NEW YORK CITY-After shopping around the Penn Station submarket for new office space, non-profit organization Common Ground has decided to stay put at their longtime home of 505 Eighth Ave., says brokerage firm Cassidy Turley. The firm’s not-for-profit practice arranged an 18,000-square-foot, 10-year lease for the organization inside the Newmark Holdings-owned building in Midtown.
The organization--which builds transitional housing for low-income New Yorkers and helps address homelessness issues--will relocate from the 15th floor of the building to the fifth and 12th floors. Both were gutted, renovated and modernized to suit the tenant’s needs. “We made a cost-effective economic solution with a minimal disruption to the staff and its daily operations,” says David Lebenstein, senior managing director and principal of Cassidy Turley’s not-for-profit practice, who secured the new space along with managing director Mark Furst. “We did look at some other options where they could all be on one floor, but at the end of the day, they really wanted to stay in that commuting pattern and that geographic area.”
The deal was particularly unique due to rising rents and increasing demand for office space on Manhattan’s Far West Side. Lebenstein says the firm worked with the landlord to create a “tailored solution” to keep the organization close to its roots. “Normally landlords like to renew tenants with just some paint and carpeting or minimal work, but we persuaded them to keep this tenant as if they were a new tenant and give them a new home,” he says. The owner was represented by Eric Gural and Allen Gurevich with Newmark Knight Frank. “This is a terrific landlord that has a lot of not-for-profit tenants and knows how to treat nonprofits with dignity,” Lebenstein added.

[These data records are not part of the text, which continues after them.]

Simulation summary

Crystal; Symmetry; System; Theory; Result
GeInGaSe4; No. 119; same cell size and shape as GeBiGaSe4; DFT (PBE); "mean nearest-neighbour distance 2.676 Å; mean distance between the indium site and the 6 closest atoms 2.801 Å"
cubic V3Si; -; same cell size and shape as V3Ge; r2SCAN meta-GGA; "mean nearest-neighbour distance 2.438 Å; mean distance between the silicon site and the 12 closest atoms 2.647 Å"
VRu5Co4; P4/mmm; on the lattice of VFe5Co4; DFT (PBEsol); "mean nearest-neighbour distance 2.415 Å; Ru-site bond distance averaged over the first neighbor shell 2.519 Å"
VReS4; -; sheet, on the lattice of MoReS4; r2SCAN meta-GGA; "mean nearest-neighbour distance 2.365 Å; geometric thickness (center to center of the outermost atoms) 2.995 Å; mean distance between the vanadium site and the 6 closest atoms 2.361 Å"
HgZnSe2; R3m; +2% biaxial strain in the (0001) plane, other dimensions held; DFT (PBEsol); "mean nearest-neighbour distance 2.524 Å; minimum distance from Zn to its nearest neighbors 2.450 Å; first-shell Zn bond distance (max.) 2.543 Å"
NbW3Se6Te2; No. 6; ε = +1.6% along [010], all other strain components zero; PBE+D3(BJ); "mean nearest-neighbour distance 2.575 Å; minimum distance from Te to its nearest neighbors 2.727 Å; first-shell Te bond distance (max.) 2.770 Å"
HfTiSi2; No. 26; biaxially strained by +1.5% in the (001) plane, cell otherwise fixed; DFT (PBE); "mean nearest-neighbour distance 2.568 Å; minimum distance from Ti to its nearest neighbors 2.673 Å; first-shell Ti bond distance (max.) 2.829 Å"
AuCuIn2Sn4; P-3m1; -2.4% biaxial strain in the (10-10) plane, other dimensions held; r2SCAN meta-GGA; "mean nearest-neighbour distance 2.760 Å; minimum distance from Au to its nearest neighbors 2.803 Å; first-shell Au bond distance (max.) 2.959 Å"
GaSb; No. 186; same cell size and shape as InSb; DFT (PBEsol); "mean nearest-neighbour distance 2.819 Å; mean distance between the gallium site and the 4 closest atoms 2.824 Å"
WMoS2Te2; No. 187; biaxially strained by +1.6% in the (10-10) plane, cell otherwise fixed; rev-vdW-DF2; "mean nearest-neighbour distance 2.585 Å; minimum distance from Mo to its nearest neighbors 2.457 Å; first-shell Mo bond distance (max.) 2.470 Å"
K2BrI; No. 123; under +2.25% shear between [100] and [001]; DFT (PBE); "mean nearest-neighbour distance 3.575 Å; minimum distance from I to its nearest neighbors 3.681 Å; first-shell I bond distance (max.) 3.707 Å"
Ga2PAs; No. 115; under +1.5% shear between [110] and [001]; DFT (PBE); "mean nearest-neighbour distance 2.422 Å; minimum distance from As to its nearest neighbors 2.460 Å; first-shell As bond distance (max.) 2.474 Å"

Computed values

Compound & Symmetry & System & Theory & Electron effective mass m* [mₑ] \\
\hline
lead beryllium zinc selenide (PbBe$_{2}$ZnSe$_{4}$) & Pm, #6 & - & r²SCAN & 0.50 \\
Ag3 As2 O8 Sc1 & C2/m, #12 & (100) plane strained biaxially by +2.4% & v2-sregTM & 0.39 \\
C$_{18}$H$_{16}$S$_{2}$ & P2$_{1}$/c, #14 & under 3 GPa pressure & optB88-vdW & 2.35 \\
Cd2 In1 O6 Sb1 & R3, #146 & - & r²SCAN & 0.19 \\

Asking rents in the building ranged from $34 to $35 per square foot, which was comparable to the tenant’s previous rents. “It was a market-deal,” Lebenstein says. “We did look at other options outside the building and this competed quite well with the moving out option and it had somewhat of a lower cost profile by staying in the building.”
And throughout the five boroughs, Common Ground has enabled 4,000 individuals overcome homelessness. The new location will house the organization’s administrative headquarters. “Whether their employees come from Brooklyn, the Bronx, upper Manhattan, New Jersey or Long Island, it’s very convenient,” Lebenstein says.